We go to a university where people think critically about what they do and why, isn’t it just a little bit patronising to think that all the female students at Cambridge who wax are somehow gullible victims of the patriachy?

Waxing takes place for various explicable and, crucially, non-sexist reasons. It makes you feel confidently odour free, it make you more accessible for stimulation (female sexual fulfilment being another vital tenet of feminism) and heck, it even stops your sun cream getting stuck in a thicket of hair.

Oh and it has the added benefit of being generally seen as attractive – this does not suddenly make it oppressive! Western society, for both men and women, creates its own beauty ideals and we all in some way conform to these – hence so many men who also undergo the daily shaving ritual.

Which all makes it particularly annoying when women who want to be pubes-and-all complain about the unkind comments their rebellion provokes. They say this denies them the choice to be hairy. Of course we should respect the freedom of people to present themselves as they like, but they can’t expect everyone to like their appearance. Especially when they choose a style which is deliberately unpopular.
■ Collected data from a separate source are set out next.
Simulation summary

Hg2Cd2S3Se (space group P3m1), +2% biaxial strain in the (10-10) plane by GGA-PBE → c-axis length 14.19 Å, density 5.960 g/cm³, mean distance to the closest neighbouring atom 2.607 Å, distance from mercury to the closest atom in its first coordination shell 2.608 Å, largest Hg–ligand distance in the first coordination shell 2.737 Å, (10-10) out-of-plane strain -2.079 %
SnCuO2 (space group P4mm), -2% uniaxial strain along [100] by PBE+D3(BJ) → c-axis length 4.084 Å, density 5.920 g/cm³, mean distance to the closest neighbouring atom 2.020 Å, distance from oxygen to the closest atom in its first coordination shell 1.929 Å, largest O–ligand distance in the first coordination shell 1.974 Å, average transverse strain 0.920 %
Mn2Cd3Te5 (space group R-3m), +2.25% uniaxial strain along [11-20] by GGA-PBEsol (remark: not the ground state) → c-axis length 50.65 Å, density 7.071 g/cm³, mean distance to the closest neighbouring atom 2.876 Å, distance from cadmium to the closest atom in its first coordination shell 2.921 Å, largest Cd–ligand distance in the first coordination shell 3.113 Å, average transverse strain -0.632 %
NbTaK2O6 (space group P4mm), -0.75% uniaxial strain along [100] by GGA-PBE → c-axis length 8.259 Å, density 5.637 g/cm³, mean distance to the closest neighbouring atom 2.113 Å, distance from oxygen to the closest atom in its first coordination shell 1.871 Å, largest O–ligand distance in the first coordination shell 2.013 Å, average transverse strain 0.272 %
Li3Ag3Sn2 (space group R3m), +1% uniaxial strain along [1-100] by r2SCAN meta-GGA → c-axis length 22.79 Å, density 6.802 g/cm³, mean distance to the closest neighbouring atom 2.812 Å, distance from tin to the closest atom in its first coordination shell 2.798 Å, largest Sn–ligand distance in the first coordination shell 3.405 Å, average transverse strain -0.544 %
In2AgRhBa (space group I4mm) by GGA-PBEsol (remark: doubtful) → c-axis length 11.78 Å
Zn4GeSi3N8 (space group P-4), -0.8% biaxial strain in the (110) plane by r2SCAN meta-GGA → c-axis length 8.346 Å, density 5.294 g/cm³, mean distance to the closest neighbouring atom 1.820 Å, distance from nitrogen to the closest atom in its first coordination shell 1.740 Å, largest N–ligand distance in the first coordination shell 2.039 Å, (110) out-of-plane strain 0.508 %
TaTiRu2 (space group P4/mmm), -1.5% biaxial strain in the (100) plane by GGA-PBEsol → c-axis length 6.160 Å, density 12.24 g/cm³, mean distance to the closest neighbouring atom 2.653 Å, distance from titanium to the closest atom in its first coordination shell 2.639 Å, largest Ti–ligand distance in the first coordination shell 2.639 Å, (100) out-of-plane strain 1.997 %
Ga3PAs2 (space group P63mc), -0.8% biaxial strain in the (10-10) plane by GGA-PBEsol → c-axis length 19.33 Å, density 5.011 g/cm³, mean distance to the closest neighbouring atom 2.391 Å, distance from phosphorus to the closest atom in its first coordination shell 2.354 Å, largest P–ligand distance in the first coordination shell 2.392 Å, (10-10) out-of-plane strain 0.481 %
Be12Ta (space group I4/mmm), +1.5% biaxial strain in the (100) plane by GGA-PBEsol → c-axis length 4.262 Å, density 4.165 g/cm³, mean distance to the closest neighbouring atom 2.183 Å, distance from tantalum to the closest atom in its first coordination shell 2.561 Å, largest Ta–ligand distance in the first coordination shell 2.810 Å, (100) out-of-plane strain -0.215 %; vs measured: unstrained Be12Ta (I4/mmm): density = 4.182 g/cm³ (X-ray density); unstrained Be12Ta (ThMn12 type, I4/mmm): a = 7.322, c = 4.247 Å (X-ray diffraction)
ordered ZnS0.25Se0.75 (space group P-6m2) by r2SCAN meta-GGA (remark: doubtful: two programs disagree under PBEsol) → c-axis length 12.72 Å
Ga2InAlSb4 (space group Pm), -0.8% biaxial strain in the (001) plane by GGA-PBE (remark: doubtful: the k-mesh, or the interpolation on it, may be too coarse) → c-axis length 9.010 Å, density 5.099 g/cm³, mean distance to the closest neighbouring atom 2.705 Å, distance from indium to the closest atom in its first coordination shell 2.822 Å, largest In–ligand distance in the first coordination shell 2.847 Å, (001) out-of-plane strain 0.484 %
tungsten hemicarbide (W2C) (space group P-31m), +2.4% biaxial strain in the (10-10) plane by r2SCAN meta-GGA → c-axis length 4.863 Å, density 16.32 g/cm³, mean distance to the closest neighbouring atom 2.114 Å, distance from carbon to the closest atom in its first coordination shell 2.105 Å, largest C–ligand distance in the first coordination shell 2.166 Å, (10-10) out-of-plane strain -1.912 %; vs measured: unstrained W2C (hexagonal): density = 17.3 g/cm³ (theoretical density, approximate); unstrained W2C (ε-Fe2N type, P-31m): a = 5.184, c = 4.721 Å (powder, quenched from 2370-2670 K, neutron diffraction)
ice VIII (dihydrogen monoxide) by PBE+D3(BJ) (remark: doubtful) → c-axis length 6.806 Å; vs measured: a = 4.8, c = 6.99 Å (ice VIII, 110 K, metastable at atmospheric pressure)
Pt5Er (space group P6/mmm), -0.8% uniaxial strain along [11-20] by GGA-PBEsol → c-axis length 4.398 Å, density 17.91 g/cm³, mean distance to the closest neighbouring atom 2.712 Å, distance from erbium to the closest atom in its first coordination shell 3.035 Å, largest Er–ligand distance in the first coordination shell 3.439 Å, average transverse strain 0.229 %
AlB4N5 (space group R3m), -2% biaxial strain in the (10-10) plane by GGA-PBEsol → c-axis length 32.23 Å, density 3.568 g/cm³, mean distance to the closest neighbouring atom 1.546 Å, distance from nitrogen to the closest atom in its first coordination shell 1.502 Å, largest N–ligand distance in the first coordination shell 1.634 Å, (10-10) out-of-plane strain 0.759 %
2H-aluminium nitride, +1.6% biaxial strain in the (10-10) plane by GGA-PBEsol → c-axis length 5.063 Å, density 3.183 g/cm³, mean distance to the closest neighbouring atom 1.898 Å, distance from nitrogen to the closest atom in its first coordination shell 1.898 Å, largest N–ligand distance in the first coordination shell 1.922 Å, (10-10) out-of-plane strain -0.994 %; vs measured: unstrained AlN (P63mc): density = 3.3 g/cm³ (ceramic, 99% purity); unstrained AlN (hexagonal, P63mc): a = 3.11, c = 4.979 Å
Na2PdBr3Cl (space group Amm2) by GGA-PBEsol (remark: doubtful) → c-axis length 10.30 Å
HfWN2 (space group P-3m1), +1% biaxial strain in the (10-10) plane by GGA-PBEsol → c-axis length 5.893 Å, density 14.98 g/cm³, mean distance to the closest neighbouring atom 2.216 Å, distance from tungsten to the closest atom in its first coordination shell 2.199 Å, largest W–ligand distance in the first coordination shell 2.200 Å, (10-10) out-of-plane strain -0.763 %
lithium chloride (LiCl) (space group I4/mmm) by rev-vdW-DF2 (remark: doubtful) → c-axis length 13.13 Å
tetragonal lead(II) titanate (space group P4mm), +1.6% uniaxial strain along [110] by GGA-PBEsol (remark: doubtful) → c-axis length 4.102 Å, average transverse strain -0.990 %; vs measured: unstrained PbTiO3 (P4mm): a = 3.904, c = 4.157 Å (295 K, experimental ambient value quoted from Joseph et al.)
tetragonal bismuth(III) oxybromide, +1.5% uniaxial strain along [100] by r2SCAN+D3(BJ) → c-axis length 8.107 Å, density 8.042 g/cm³, mean distance to the closest neighbouring atom 2.607 Å, distance from oxygen to the closest atom in its first coordination shell 2.319 Å, largest O–ligand distance in the first coordination shell 2.341 Å, average transverse strain -0.647 %; vs measured: unstrained BiOBr (P4/nmm): a = 3.929, c = 8.115 Å (powder XRD); unstrained BiOBr (tetragonal, P4/nmm): density = 8.082 g/cm³ (288 K)
Zr3GeO8 (space group I-42m), +0.5% uniaxial strain along [100] by GGA-PBE → c-axis length 10.55 Å, density 5.864 g/cm³, mean distance to the closest neighbouring atom 1.963 Å, distance from zirconium to the closest atom in its first coordination shell 2.053 Å, largest Zr–ligand distance in the first coordination shell 2.233 Å; vs measured: unstrained Zr3GeO8 (I-42m): a = 5.005, c = 10.55 Å (neutron diffraction)
AlBAs2 (space group P-3m1) by PBE+D3(BJ) (remark: doubtful) → c-axis length 13.97 Å
ordered In0.6Ga0.4As (space group R3m), +0.8% biaxial strain in the (11-20) plane by r2SCAN meta-GGA → c-axis length 51.94 Å, density 5.381 g/cm³, mean distance to the closest neighbouring atom 2.537 Å, distance from indium to the closest atom in its first coordination shell 2.608 Å, largest In–ligand distance in the first coordination shell 2.660 Å, (11-20) out-of-plane strain -0.497 %
Hf5C2N3 (space group R-3m) by GGA-PBE (remark: doubtful) → c-axis length 39.69 Å
PbSb2O6-type calcium metaantimonate, +2.4% biaxial strain in the (10-10) plane by GGA-PBEsol → c-axis length 5.141 Å, density 5.043 g/cm³, mean distance to the closest neighbouring atom 2.054 Å, distance from oxygen to the closest atom in its first coordination shell 2.008 Å, largest O–ligand distance in the first coordination shell 2.030 Å, (10-10) out-of-plane strain -1.563 %; vs measured: unstrained CaSb2O6 (P-31m): a = 5.22, c = 5.01 Å
WTeMo2O12 (space group P4), -2.25% biaxial strain in the (100) plane by r2SCAN meta-GGA → c-axis length 7.530 Å, density 5.680 g/cm³, mean distance to the closest neighbouring atom 1.839 Å, distance from tellurium to the closest atom in its first coordination shell 1.877 Å, largest Te–ligand distance in the first coordination shell 1.895 Å, (100) out-of-plane strain 1.008 %
boron nitride (BN) (space group P-6m2), -0.5% uniaxial strain along [11-20] by rev-vdW-DF2 → c-axis length 6.476 Å, density 2.341 g/cm³, mean distance to the closest neighbouring atom 1.445 Å, distance from nitrogen to the closest atom in its first coordination shell 1.445 Å, largest N–ligand distance in the first coordination shell 1.449 Å, average transverse strain 0.044 %; vs measured: unstrained BN (phase not stated): density = 2.27 g/cm³ (theoretical full density, non-cubic form); unstrained BN (α, hexagonal, P-6m2): a = 2.504, c = 6.661 Å
Mg2ZnO3 (space group I4/mmm), +1.6% uniaxial strain along [100] by GGA-PBEsol → c-axis length 12.60 Å, density 4.687 g/cm³, mean distance to the closest neighbouring atom 2.095 Å, distance from oxygen to the closest atom in its first coordination shell 2.085 Å, largest O–ligand distance in the first coordination shell 2.134 Å, average transverse strain -0.355 %
ordered Mg0.5Zn0.5Te (space group R3m), -1% uniaxial strain along [11-20] by GGA-PBEsol → c-axis length 21.89 Å, density 4.697 g/cm³, mean distance to the closest neighbouring atom 2.667 Å, distance from zinc to the closest atom in its first coordination shell 2.631 Å, largest Zn–ligand distance in the first coordination shell 2.675 Å, average transverse strain 0.304 %
GaIn2ScO6 (space group R3), -1% uniaxial strain along [1-100] by GGA-PBEsol → c-axis length 14.24 Å, density 6.314 g/cm³, mean distance to the closest neighbouring atom 2.024 Å, distance from scandium to the closest atom in its first coordination shell 2.042 Å, largest Sc–ligand distance in the first coordination shell 2.183 Å, average transverse strain 0.340 %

DFT results

We ran PBEsol on a (010)-oriented film of Bi2InSbTe6 (thickness t ≈ 10 Å (ordered-cell indices), V substitution at the outermost Sb sites) and found that its mean distance to the nearest neighbour is 2.966 Å, its height between the outermost atoms is 6.358 Å and its distance from a replaced site to the nearest atom of the rest of the film is 2.679 Å.
We ran PET-OMat-S (machine-learned potential) on the point defect Cd_Pd in cubic ScPd in Pm-3m (site fraction 1/16) and found that its substitution energy is 1.38 eV.
When a neutral C vacancy in Ti2CGe in R-3m (28-atom cell, from the pure elements) is calculated with rMS-RPBEl (remark: doubtful: it includes the strain energy of another functional's geometry), the formation energy is 2.81 eV.
We ran r2SCAN on the point defect Cd_Ga in orthorhombic AgGaO2 in Pna2_1 (site fraction 1/8) and found that its largest spin moment on one atom is 0.131 μB.
We ran vdW-DF3-opt2 on the (010) surface of TiNb2Mo3 in Amm2 (11.4 Å film) and found that its density of states within about 0.2 eV of the Fermi level is 1.105 states/eV per atom.
When the point defect Si_Al (site 2 of 5) in trigonal Ga3Al5N7P in P3m1 (site fraction 1/15) is calculated with PBEsol (remark: doubtful), the net spin moment of the cell is 0.440 μB and the largest spin moment on one atom is 0.013 μB.
When InGaZnO4 in Cmcm is calculated with r2SCAN, the lattice constant a is 5.797 Å, the lattice constant b is 8.962 Å and the lattice constant c is 6.418 Å.
We ran r2SCAN on a (010)-oriented surface of monoclinic Sc2Ge2Te5 in Cm (8.8-Å-thick slab) and found that its mean distance to the nearest neighbour is 2.788 Å, its distance between the film's outermost nuclei is 6.864 Å and its shortest distance between two atoms is 2.697 Å.
We ran MACE-MPA-0 (machine-learned potential) on Ti2Co3NiAl10 in Amm2 and found that its volume is 13.8 Å³ per atom.
We ran r2SCAN on a nanosheet of BiIn2SbTe6 (remark: doubtful) and found that its electron affinity is 4.66 eV.
We ran HSE06 on the point defect Cl_O in monoclinic K4IrO4 in C2/m (site fraction 1/16) and found that its calculated widest gap near the Fermi level is 1.971 eV, its calculated gap between filled and empty levels is 1.971 eV, its net spin moment of the cell is 11 μB and its largest spin moment on one atom is 1.431 μB.
We ran PBEsol on the point defect V_Ti (q = 0) in a sheet of TiGeTe4 (calculated in a cell of 36 atoms) and found that its work function is 4.62 eV.
When a (10-11)-oriented film of BaFe2H6 (thickness t ≈ 9 Å (ordered-cell indices), Cl substitution at the outermost H sites) is calculated with vdW-DF-cx (remark: doubtful: the cells may differ in a second way, such as a distortion that only some of them made, so their differences needn't come from the stated change), the density of states within about 0.2 eV of the Fermi level is 0.449 states/eV per atom, the spin polarisation near the Fermi level is -66.67 % and the largest spin moment on one atom is 2.536 μB.
We ran r2SCAN on a neutral Ga-on-Sc antisite (13-fold site) in Sc6NiGa2 in P-62m (27-atom cell) and found that its density of states within about 0.4 eV of the Fermi level is 0.755 states/eV per atom, its spin polarisation near the Fermi level is 31.09 % and its largest spin moment on one atom is 0.404 μB.
We ran HSE06 on a (100)-oriented surface of monoclinic AuAsTe in C2/m (5.7-Å-thick slab) and found that its calculated smallest direct gap is 1.715 eV.
When a (100)-oriented surface of orthorhombic Mg2TaN3 in Cmc2_1 (15.2-Å-thick slab) is calculated with rev-vdW-DF2, the ionization energy is 4.93 eV.
We ran PBEsol on the point defect P_i (q = 0) in cubic BaPdP in P2_13 (24-atom cell, chemical potentials of the pure elements) and found that its formation energy is 1.53 eV.
When a neutral Ru-on-Cu antisite (site 2 of 4) in RuNiCu4Al6 in P4mm (48-atom cell) is calculated with OFR2, the density of states within about 0.4 eV of the Fermi level is 0.259 states/eV per atom.
We ran r2SCAN on the point defect Ag_Sr in monoclinic SrWO4 in C2/c (site fraction 1/4) and found that its substitution energy is 8.89 eV.
We ran LDA on Ni2Sn in P63/mmc and found that its density of states within about 0.2 eV of the Fermi level is 0.635 states/eV per atom.
When the point defect F_S (site 7 of 7) in trigonal W3ReS7Se in P3m1 (site fraction 1/21) is calculated with r2SCAN+D3(BJ), the substitution energy is 0.06 eV.
We ran PBEsol+DMFT on cubic Fe3Al in Fm-3m and found that its largest lasting moment of a d shell in the paramagnet is 2.207 μB and its largest instantaneous moment of a d shell is 2.537 μB.
We ran r2SCAN on the point defect V_C (q = 0) (site 4 of 6) in trigonal Cr3WMo2C6 in P3m1 (48-atom cell, chemical potentials of the pure elements) and found that its formation energy is 1.96 eV.
We ran TM on a neutral Zr vacancy in YZrSe3 in P-1 (30-atom cell) and found that its density of states within about 0.4 eV of the Fermi level is 0.285 states/eV per atom.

First-principles data

We ran r2SCAN+rVV10 on CrC3N3H6S6 (R-3) and found that its V/N is 14.8 Å³/atom.

We ran r²SCAN on Y3Ni4Zn7 (C2/m) and found that its ε′(633 nm) is -7.1 and its optical dielectric constant (imaginary part, 633 nm) is 19.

If women have the desire but not the confidence to defy conventional culture they should simply man up and show a bit of hair.

The problem is, this faux-feminist stunt seems to have some damaging side effects. Firstly it condemns women who do de-hair for wanting to be attractive or, “sexy little fembots”.

It also implies that the majority of women who conform to conventional attractiveness are too stupidly submissive to male ideals to assume their own sense of personal beauty. They fail to actually address whether or not the hairless look is an unhealthy beauty standard for women. It has been pointed out that women spend a lot of wasted time and money on grooming their hair into submission. However, society will always create a standard of beauty and an industry around that.

If being hairy was the fashion of the day there would probably be no end of hair growing products in the aisles. There could even be fashion shows of braided, dyed and dreadlocked leg hair – the mind boggles. I frankly do not think that just because the hairless image is not natural one it should be deemed unhealthy.